──────── TEXT PASSAGE

Search code examples
springbatch-processingspring-batch

Spring Batch how to filter duplicated items before send it to ItemWriter


I read a flat file (for example a .csv file with 1 line per User, Ex: UserId;Data1;Date2).

But how to handle duplicated User item in the reader (where is no list of previus readed users...)

stepBuilderFactory.get("createUserStep1")
.<User, User>chunk(1000)
.reader(flatFileItemReader) // FlatFileItemReader
.writer(itemWriter) // For example JDBC Writer
.build();

Solution

  • Filtering is typically done with an ItemProcessor. If the ItemProcessor returns null, the item is filtered and not passed to the ItemWriter. Otherwise, it is. In your case, you could keep a list of previously seen users in the ItemProcessor. If the user hasn't been seen before, pass it on. If it has been seen before, return null. You can read more about filtering with an ItemProcessor in the documentation here: https://docs.spring.io/spring-batch/docs/current/reference/html/processor.html#filteringRecords

    /**
    * This implementation assumes that there is enough room in memory to store the duplicate
    * Users.  Otherwise, you'd want to store them somewhere you can do a look-up on.
    */
    public class UserFilterItemProcessor implements ItemProcessor<User, User> {
    
        // This assumes that User.equals() identifies the duplicates
        private Set<User> seenUsers = new HashSet<User>();
    
        public User process(User user) {
            if(seenUsers.contains(user)) {
                return null;
            }
            seenUsers.add(user);
            return user;
            
        }
    }

────────────────

### GOAL OF THE EXERCISE
According to the Spring Batch thread on filtering duplicated items, what happens to an item when the ItemProcessor returns null?

──────── STORED DATA

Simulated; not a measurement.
{"formula": "YbBi2O4Br", "space_group": "P4/mmm", "property": "phonon spectrum", "method": {"name": "harmonic phonons by finite displacements in r²SCAN", "program": "The DFT code for the forces and phonopy 4.13 for the interpolation, with our own scripts for the force constants and sums", "known_error": "In our tests of r²SCAN on magnetic insulators, mostly with a U, the highest optical frequency at Γ, without any longitudinal shift, was typically 1% from the measured one and at worst 35% (17 crystals), and the entropy, which lacks the spins' part, up to 22% too low (4)."}, "notes": ["The force constants are from frozen waves at 8 distinct wavevectors, on a superlattice that is at least 7 Å across.", "Its magnetic state has less symmetry than its space group, as has any distortion that comes with it, which can split modes, and where it makes two kinds of one named point, the softer is listed.", "The LO–TO splitting is from Born charges and ε∞ found by perturbation theory with PBEsol+U, on the crystal as relaxed in PBEsol+U, with a U of 5.4 eV on Yb, so the longitudinal modes and the highest frequency are less sure than the rest.", "The sums over the modes are given whether or not the crystal survives to each temperature, and leave out anharmonicity, thermal expansion and the spins' part.", "An instability between the calculated wavevectors could be missed, as could a weak one to a uniform strain.", "The Debye temperature is that of a Debye spectrum with the same mean frequency, and can lie far from the usual one, which rests on the sound waves.", "A negative frequency is an imaginary one.", "Wavevectors q are in the reciprocal axes of the conventional cell.", "The vibrations are calculated without spin–orbit coupling, which can shift them with such heavy atoms.", "The remaining notes are on the crystal's structure and ground state.", "r²SCAN binds trivalent Yb too weakly, by about 0.6 eV for each Yb atom beyond its usual error, and divalent YbCl₂ by 0.4, in our tests against measurement. It also puts Yb's filled 4f levels too high, which narrows the gap of a compound of divalent Yb or closes it.", "Beside the open 4f shell of trivalent Ce, Eu or Yb, the gap in r²SCAN usually opens at the 4f levels, and was 4 to 8 times too narrow in our tests on five oxides.", "r²SCAN can choose the wrong magnetic order, or give one to a crystal that really has none."], "caution": "Some of these results are doubtful; see the notes after them.", "structure": {"cell": {"a": 3.853, "c": 9.241}, "sites": [["Yb", "1a", 0, 0, 0], ["Bi", "2h", 0.5, 0.5, 0.2667], ["O", "4i", 0, 0.5, 0.1462], ["Br", "1b", 0, 0, 0.5]], "relaxed_in": "r²SCAN", "starting_structure": "a measured one from the Crystallography Open Database"}, "values": {"has_imaginary_modes": false, "highest_frequency_cm-1": 589, "optical_frequencies_at_gamma_cm-1": [58, 58, 72, 72, 80, 106, 106, 125, 185, 273, 274, 277, 277, 315, 419, 433, 463, 463, 469, 469, 546], "frequencies_at_zone_boundary_cm-1": {"Z": [23, 23, 40, 49, 49, 74, 74, 92, 106, 106, 136, 185, 272, 272, 278, 278, 315, 433, 462, 462, 469, 469, 516, 546], "X": [71, 73, 74, 75, 76, 90, 99, 102, 104, 146, 163, 164, 258, 371, 371, 385, 389, 400, 401, 432, 456, 488, 492, 515], "R": [72, 72, 75, 75, 82, 88, 91, 103, 109, 136, 162, 168, 259, 371, 372, 383, 389, 400, 401, 431, 458, 487, 487, 520], "M": [80, 99, 99, 102, 102, 113, 113, 127, 134, 134, 176, 176, 180, 246, 247, 279, 280, 280, 399, 400, 466, 531, 559, 589], "A": [81, 100, 100, 101, 101, 113, 118, 121, 135, 135, 175, 175, 180, 246, 247, 279, 280, 280, 399, 399, 469, 529, 567, 583]}, "dispersion_cm-1": {"(ζ, 0, 0)": {"ζ = 0": [0, 0, 0, 58, 58, 72, 80, 85, 106, 110, 125, 185, 273, 274, 277, 315, 404, 419, 433, 463, 463, 469, 528, 546], "ζ = 1/8*": [-6, 32, 50, 61, 73, 74, 81, 90, 106, 110, 132, 178, 285, 288, 298, 313, 404, 410, 437, 459, 465, 466, 520, 543], "ζ = 1/4*": [30, 55, 67, 74, 79, 84, 94, 99, 105, 119, 147, 168, 299, 317, 318, 338, 395, 403, 447, 447, 457, 473, 503, 533], "ζ = 3/8*": [58, 68, 70, 76, 77, 91, 99, 104, 106, 137, 159, 163, 272, 352, 356, 363, 388, 401, 426, 443, 455, 486, 490, 521], "ζ = 1/2": [71, 73, 74, 75, 76, 90, 99, 102, 104, 146, 163, 164, 258, 371, 371, 385, 389, 400, 401, 432, 456, 488, 492, 515]}, "(ζ, ζ, 0)": {"ζ = 0": [0, 0, 0, 58, 58, 72, 80, 85, 106, 110, 125, 185, 273, 274, 277, 315, 404, 419, 433, 463, 463, 469, 528, 546], "ζ = 1/8*": [11, 39, 69, 72, 77, 78, 83, 93, 106, 118, 133, 174, 272, 276, 312, 334, 403, 423, 430, 441, 450, 479, 519, 548], "ζ = 1/4*": [51, 69, 79, 87, 90, 96, 99, 107, 126, 144, 148, 158, 256, 271, 302, 346, 377, 389, 424, 426, 447, 498, 515, 565], "ζ = 3/8*": [79, 88, 91, 95, 98, 102, 114, 124, 128, 146, 167, 168, 216, 260, 287, 290, 302, 314, 409, 418, 458, 519, 548, 582], "ζ = 1/2": [80, 99, 99, 102, 102, 113, 113, 127, 134, 134, 176, 176, 180, 246, 247, 279, 280, 280, 399, 400, 466, 531, 559, 589]}, "(0, 0, ζ)": {"ζ = 0": [0, 0, 0, 58, 58, 72, 72, 106, 106, 111, 125, 186, 273, 274, 277, 277, 315, 433, 463, 463, 469, 469, 513, 546], "ζ = 1/8*": [8, 8, 14, 57, 57, 73, 73, 106, 106, 107, 128, 186, 273, 273, 277, 278, 315, 433, 463, 463, 469, 469, 514, 546], "ζ = 1/4*": [15, 15, 27, 54, 54, 73, 73, 101, 106, 106, 132, 186, 273, 273, 277, 278, 315, 433, 462, 462, 469, 469, 514, 546], "ζ = 3/8*": [21, 21, 37, 51, 51, 74, 74, 95, 106, 106, 135, 185, 272, 273, 278, 278, 315, 433, 462, 462, 469, 469, 515, 546], "ζ = 1/2": [23, 23, 40, 49, 49, 74, 74, 92, 106, 106, 136, 185, 272, 272, 278, 278, 315, 433, 462, 462, 469, 469, 516, 546]}}, "density_of_states": {"bin_width_cm-1": 40, "percent_of_modes": [1, 13, 22, 9, 5, 1, 5, 7, 5, 5, 10, 6, 6, 5, 1]}, "mean_frequency_cm-1": 252, "mean_frequency_by_element_cm-1": {"Yb": 124, "Bi": 115, "O": 395, "Br": 86}, "debye_temperature_of_the_mean_frequency_K": 484, "widest_gap_cm-1": 0, "zero_point_energy_meV_per_atom": 46.9, "vibrational_free_energy_meV_per_atom": {"50 K": 46, "100 K": 43, "200 K": 27, "298 K": 2, "600 K": -115, "1000 K": -328}, "vibrational_entropy_J_per_K_mol_atoms": {"50 K": 3.6, "100 K": 10.0, "200 K": 20.6, "298 K": 28.6, "600 K": 44.5, "1000 K": 57.0}, "isochoric_heat_capacity_J_per_K_mol_atoms": {"50 K": 6.6, "100 K": 12.0, "200 K": 18.4, "298 K": 21.4, "600 K": 23.9, "1000 K": 24.6}, "isochoric_specific_heat_at_298_K_J_per_g_K": 0.232, "mean_on_site_force_constant_N_per_m": {"Yb": 186, "Bi": 216, "O": 157, "Br": 37}, "rms_displacement_along_one_axis_at_298_K_Å": null, "rms_displacement_along_one_axis_at_0_K_Å": null, "rms_displacement_by_axis_at_298_K_Å": null}, "ground_state": {"method": "r²SCAN", "program": "dft", "energy_above_hull_meV_per_atom": 0, "magnetic_order": "antiferromagnetic"}, "notes_on_the_results": {"notes": ["No mode is imaginary at the wavevectors that were calculated. Between them the interpolation dips to 8i cm⁻¹ in a few modes, which is probably its own error. Calculated directly at q = (1/8, 0, 0), where it gave 6i, the lowest mode is 20 cm⁻¹.", "The optical frequencies at Γ are without the shift of the longitudinal modes, which takes none above the highest.", "The zone's boundary is listed only where a wave doubles the cell. The softest mode there has 66% of its kinetic energy on Bi and 26% on Yb, and moves the atoms mostly perpendicular to c.", "The spectrum has no gap wider than 6 cm⁻¹.", "The displacements are unsettled and may be far off, and the sums at 50 to 200 K are less sure than the rest, since they rest on the longest waves, which the interpolation makes too soft.", "The forces are those of its calculated antiferromagnetic order at 0 K.", "The dispersion's lines are in the reciprocal axes of the conventional cell, and run from Γ up to the wave that doubles the primitive cell. A point with * is interpolated, which is least sure for the lowest branches, and can make a real mode imaginary. At ζ = 0 the longitudinal modes have their shift for that direction. On a superlattice under 10 Å across, a low mode with * can be off by half or more, as one was in our test of HfVGe. The moments make some equivalent directions unlike. Each line is only one of those, and its indices don't say which. Here the interpolation may well make the lowest modes too soft."]}, "run_times": {"this_property": ["r²SCAN single point, 45 runs (spin-polarised): from 33 s (16 atoms, 192 k-points) to 47 min (64 atoms, 48 k-points) on 16 vCPUs, summing to 6.4 h.", "PBEsol+U single point, 4 runs (16 atoms, spin-polarised): from 11 s (24 k-points, light settings) to 22 s (40 k-points) on 4 vCPUs (AMD EPYC), summing to 66 s.", "PBEsol+U search for the lowest filling of the orbitals, 2 runs (16 atoms, 8 k-points, spin-polarised, light settings): 8 to 32 s each on 4 vCPUs (AMD EPYC).", "PBEsol+U relaxation (16 atoms, 40 k-points, spin-polarised, 6 steps): 66 s on 4 vCPUs (AMD EPYC).", "PBEsol+U relaxation (16 atoms, 160 k-points, spin-polarised, 2 steps): 28 s on 16 vCPUs (AMD EPYC).", "PBEsol+U single point with band energies, 2 runs (16 atoms, 160 k-points, spin-polarised): 19 s (bands at 24 k-points) and 27 s (bands at 64 k-points) on 16 vCPUs (AMD EPYC).", "PBEsol+U DFPT permittivity and Born charges with their ground state (16 atoms, 84 k-points, 504-point k-mesh for the field's response in a reduced basis, spin-polarised): 6.7 min on 16 vCPUs (AMD EPYC).", "phonopy, phonon spectrum and thermal properties from given force constants (8 atoms): 3 s on 4 vCPUs (AMD EPYC).", "r²SCAN single point, with its SCF unconverged (64 atoms, 48 k-points, spin-polarised): 2.1 h on 16 vCPUs (AMD EPYC).", "phonopy, phonon density of states from given force constants (8 atoms): 3 s on 4 vCPUs (AMD EPYC).", "phonopy, phonon dispersion from given force constants (8 atoms): 2 s on 4 vCPUs (AMD EPYC).", "Together these used 138 vCPU-hours."]}}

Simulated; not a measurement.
{"material": "amorphous Zr₅₈Pb₃₇Ba₅ oxide", "family": "optical oxide films and glasses", "design": {"base": "Zr", "second": "Ba", "second_percent": 5, "third": "Pb", "third_percent": 37, "fourth": null, "fourth_percent": 0}, "nominal_atomic_percent": {"Ba": 1.94, "O": 61.24, "Pb": 14.34, "Zr": 22.48}, "method": "One cell of this glass, which learned potentials quenched from the melt and DFT then relaxed. One cell's values scatter about the glass's. Springs kept the hot anions from pairing. So fast a quench leaves more disorder than a real glass has, and the composition may really crystallise or unmix. VASP then calculated the cells in r²SCAN+rVV10 at one k-point, without spin. A cell counts as relaxed if no force is over 0.15 eV/Å. A learned potential proposes how the ions follow a strain or a field, and directions in which it slides are pinned. That can leave one cell's modulus a fifth too high. The moduli are Voigt's averages, an upper bound. Neighbours are counted within 1.32 times the cation's usual distance to its three nearest anions, and their means are over the cations. The mean bond length averages each kind of bond's median. The formation energy is from the elements' crystals and molecules, whose runs had their own cutoff and k-meshes, with no correction. The electrons' responses are plain r²SCAN's. The spectrum is of independent electrons on a finer mesh, with the empty bands raised by HSE06's shift. Tauc's line is fitted where α is 30,000 to 200,000 per cm, and no gap is given where it ends well below the cells' lowest transitions. The index is at 633 nm, from ε∞ in a finite field, with that spectrum's dispersion.", "check_against_measurements": {"summary": "Against measurements on dense films and bulk glasses of oxides and oxynitrides, this method's mean error, and its root-mean-square error in a change, were: density 1% low and 5% (45 cases); Young's modulus 18% low and 21% (29 cases); index 1% high and 3% (34 cases); dielectric constant κ 3% low and 37% (76 cases); Tauc gap 13% low and 23% (31 cases, and 1 with no value). Over amorphous materials of all sorts, they were 1% high and 2% for 50 bond lengths, and 1% high and 13% for 53 coordination numbers. No formation energy or thermal conductivity was compared.", "properties": {"density": {"bar": "met", "least_change_taken_as_resolved": "12%"}, "Young's modulus": {"bar": "missed, with an error in a change of 21% (23% among films), against a bar of 11% and 64% for predicting no change", "least_change_taken_as_resolved": "26%"}, "refractive index": {"bar": "missed, with an error in a change of 4.1% among films, against a bar of 3.5% and 19% for predicting no change", "least_change_taken_as_resolved": "7%"}, "dielectric constant κ": {"bar": "missed, with an error in a change of 37% (45% among films), against a bar of 15% and 90% for predicting no change", "least_change_taken_as_resolved": "57%"}, "Tauc gap": {"bar": "missed, with an error in a change of 23%, against a bar of 9% and 39% for predicting no change", "least_change_taken_as_resolved": "26%"}, "mean bond length": {"bar": "missed, with an error in a change of 2.7% among films, against a bar of 2% and 22% for predicting no change", "least_change_taken_as_resolved": "4%"}, "mean coordination number": {"bar": "missed, with an error in a change of 13% (15% among films), against a bar of 10% and 69% for predicting no change", "least_change_taken_as_resolved": "17%"}}}, "known_limit": "In the comparison with measurements, five of nine films with much La or Zr had a calculated κ of 1.6 to 1.8 times the measured one, though two of LaLuO₃ had a third too little. So a rise in κ that comes from adding either may not be real.", "atoms_in_the_cell": {"Ba": 2, "O": 60, "Pb": 14, "Zr": 22}, "density_g_per_cm3": 6.615, "youngs_modulus_gpa": 63.947, "mean_coordination": 5.632, "mean_bond_length_angstrom": 2.255, "formation_energy_ev_per_atom": -2.918, "static_dielectric_constant": 22.768, "refractive_index": 2.258, "tauc_gap_ev": 3.409, "bulk_modulus_gpa": 71.488, "shear_modulus_gpa": 23.668, "electronic_dielectric_constant": 4.833, "hse06_gap_between_levels_at_gamma_ev": 3.852, "failures": [], "structure_from_the_learned_potential": {"cubic_cell_side_angstrom": 11.576, "positions_angstrom": {"Ba": [[2.725, 6.561, 0.54], [5.087, 10.577, 0.795]], "O": [[1.415, 2.952, 4.486], [5.768, 7.685, 7.637], [8.48, 10.953, 10.658], [0.049, 3.218, 8.129], [9.3, 1.151, 3.343], [5.01, 10.19, 6.513], [4.371, 1.892, 6.854], [4.892, 4.845, 4.873], [4.541, 8.015, 4.86], [0.635, 9.328, 2.499], [11.411, 5.264, 10.853], [7.535, 8.675, 9.399], [1.76, 5.936, 4.946], [8.748, 4.668, 7.281], [2.91, 1.462, 0.918], [10.513, 2.198, 5.979], [2.824, 4.9, 2.512], [6.77, 0.168, 8.279], [2.996, 7.152, 7.061], [0.108, 6.245, 2.374], [7.041, 11.037, 4.604], [7.13, 0.403, 1.711], [4.769, 4.783, 7.54], [6.257, 5.613, 9.678], [0.019, 11.468, 0.725], [3.305, 10.853, 3.03], [8.118, 9.379, 1.256], [10.461, 8.23, 0.795], [10.77, 9.934, 10.321], [1.857, 1.114, 7.1], [6.493, 9.138, 3.104], [1.242, 7.956, 10.58], [3.652, 2.848, 9.776], [4.36, 4.563, 0.039], [5.31, 7.892, 0.663], [5.127, 9.521, 9.857], [7.686, 9.494, 6.675], [11.339, 3.348, 2.339], [4.017, 6.96, 9.904], [9.05, 1.949, 11.155], [9.626, 0.775, 8.653], [10.708, 4.489, 4.669], [5.804, 1.329, 11.036], [2.114, 5.224, 9.45], [0.664, 8.332, 7.958], [7.749, 7.176, 11.512], [1.822, 9.331, 5.221], [11.559, 5.943, 7.306], [2.375, 10.134, 0.569], [6.266, 5.818, 2.521], [9.816, 9.844, 3.595], [10.014, 7.46, 9.6], [0.603, 0.406, 3.612], [6.922, 7.042, 5.362], [11.06, 11.064, 6.3], [8.763, 6.972, 2.893], [11.181, 8.046, 4.869], [7.086, 2.845, 8.927], [0.492, 0.799, 9.55], [5.264, 2.869, 2.135]], "Pb": [[7.88, 5.392, 4.234], [10.197, 5.034, 1.088], [2.92, 8.707, 8.861], [3.469, 0.037, 5.42], [2.937, 8.635, 3.343], [2.486, 3.361, 6.508], [3.559, 0.887, 8.707], [8.059, 7.206, 7.383], [1.071, 3.371, 10.254], [8.332, 0.257, 6.329], [6.192, 3.146, 6.806], [7.983, 2.332, 1.784], [10.326, 9.442, 8.065], [8.249, 4.567, 9.627]], "Zr": [[4.176, 4.928, 9.491], [8.086, 10.754, 2.896], [7.008, 7.619, 1.786], [0.205, 6.619, 9.361], [1.839, 0.068, 1.853], [11.441, 1.187, 7.641], [7.504, 1.123, 9.923], [10.556, 7.921, 2.85], [0.488, 9.421, 0.279], [4.427, 2.567, 0.247], [1.04, 4.735, 3.54], [8.931, 8.885, 10.981], [1.12, 7.385, 6.153], [11.016, 2.139, 3.947], [10.402, 0.418, 10.642], [0.049, 10.208, 4.568], [10.548, 4.247, 6.657], [5.972, 7.529, 10.305], [6.251, 9.129, 5.14], [4.739, 4.593, 2.925], [6.181, 9.846, 8.181], [4.723, 6.522, 6.25]]}}, "structure_relaxed_by_dft": {"cubic_cell_side_angstrom": 11.553, "positions_angstrom": {"Ba": [[2.729, 6.586, 0.557], [5.058, 10.546, 0.806]], "O": [[1.406, 2.944, 4.492], [5.75, 7.658, 7.659], [8.456, 10.917, 10.63], [0.072, 3.218, 8.095], [9.279, 1.132, 3.336], [5.002, 10.172, 6.513], [4.375, 1.894, 6.832], [4.877, 4.837, 4.854], [4.525, 8.028, 4.861], [0.629, 9.334, 2.487], [11.4, 5.262, 10.849], [7.53, 8.648, 9.364], [1.774, 5.882, 4.961], [8.714, 4.648, 7.28], [2.883, 1.461, 0.928], [10.471, 2.191, 5.975], [2.815, 4.867, 2.493], [6.76, 0.179, 8.271], [2.996, 7.139, 7.048], [0.122, 6.244, 2.371], [7.011, 11.038, 4.584], [7.133, 0.408, 1.666], [4.775, 4.78, 7.52], [6.241, 5.591, 9.671], [0.013, 11.447, 0.716], [3.295, 10.811, 3.015], [8.136, 9.349, 1.265], [10.46, 8.188, 0.78], [10.757, 9.924, 10.28], [1.876, 1.079, 7.095], [6.475, 9.137, 3.079], [1.249, 7.945, 10.534], [3.626, 2.857, 9.748], [4.328, 4.564, 0.036], [5.292, 7.871, 0.673], [5.136, 9.507, 9.856], [7.669, 9.473, 6.658], [11.32, 3.337, 2.327], [4.002, 6.954, 9.891], [9.029, 1.948, 11.133], [9.629, 0.742, 8.621], [10.666, 4.463, 4.649], [5.748, 1.304, 11.006], [2.098, 5.229, 9.394], [0.666, 8.314, 7.935], [7.732, 7.158, 11.489], [1.813, 9.307, 5.214], [11.513, 5.936, 7.285], [2.37, 10.099, 0.556], [6.256, 5.799, 2.515], [9.786, 9.813, 3.61], [9.987, 7.438, 9.581], [0.597, 0.409, 3.605], [6.884, 7.039, 5.356], [11.028, 11.047, 6.285], [8.747, 6.939, 2.9], [11.168, 8.023, 4.848], [7.067, 2.836, 8.942], [0.509, 0.833, 9.544], [5.275, 2.851, 2.105]], "Pb": [[7.843, 5.362, 4.238], [10.151, 5.034, 1.088], [2.914, 8.716, 8.828], [3.468, 0.054, 5.424], [2.933, 8.605, 3.342], [2.5, 3.387, 6.512], [3.579, 0.868, 8.693], [8.058, 7.185, 7.393], [1.078, 3.359, 10.244], [8.324, 0.3, 6.318], [6.217, 3.138, 6.802], [7.963, 2.35, 1.793], [10.291, 9.422, 8.024], [8.241, 4.558, 9.641]], "Zr": [[4.155, 4.929, 9.467], [8.075, 10.749, 2.886], [6.999, 7.601, 1.786], [0.211, 6.597, 9.337], [1.816, 0.057, 1.856], [11.438, 1.185, 7.622], [7.466, 1.106, 9.937], [10.528, 7.914, 2.839], [0.49, 9.4, 0.256], [4.39, 2.561, 0.241], [1.041, 4.726, 3.517], [8.918, 8.855, 10.95], [1.122, 7.358, 6.138], [10.992, 2.144, 3.945], [10.385, 0.426, 10.613], [0.049, 10.189, 4.556], [10.518, 4.239, 6.641], [5.957, 7.515, 10.283], [6.246, 9.129, 5.119], [4.732, 4.571, 2.905], [6.17, 9.832, 8.165], [4.726, 6.513, 6.235]]}}, "run_times": ["melt and quench on the learned potential PET-MAD-S 1.6 (with VASP's single points, to correct its pressure), 6 runs (98 atoms): 7,021 to 8,003 s each on 4 vCPUs (Intel Xeon).", "r²SCAN+rVV10 relaxation in VASP, 6 runs (98 atoms): 350 to 2,526 s each on 16 vCPUs (AMD EPYC, Intel Xeon).", "r²SCAN response to a field in VASP, 4 runs (98 atoms): 1,719 to 8,062 s each on 16 vCPUs (AMD EPYC, Intel Xeon).", "r²SCAN response to a field in VASP (again, by damped steps, as the Born charges had missed their sum rule), 3 runs (98 atoms): 2,583 to 5,744 s each on 16 vCPUs (AMD EPYC, Intel Xeon).", "r²SCAN+rVV10 force constants in VASP, 4 runs (98 atoms): 762 to 1,137 s each on 16 vCPUs (AMD EPYC).", "r²SCAN+rVV10 elastic constants in VASP, 6 runs (98 atoms): 1,183 to 2,705 s each on 16 vCPUs (AMD EPYC, Intel Xeon).", "HSE06 levels in VASP, 4 runs (98 atoms): 408 to 468 s each on 16 vCPUs (AMD EPYC, Intel Xeon).", "r²SCAN optical spectrum in VASP, 4 runs (98 atoms): 883 to 1,866 s each on 16 vCPUs (AMD EPYC, Intel Xeon).", "r²SCAN response to a field in VASP (again, by damped steps, as the Born charges had missed their sum rule), with no result: 5,005 s on 16 vCPUs (AMD EPYC)."]}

────────────────

### PROBLEM SOLUTION
The item is filtered and not passed to the ItemWriter.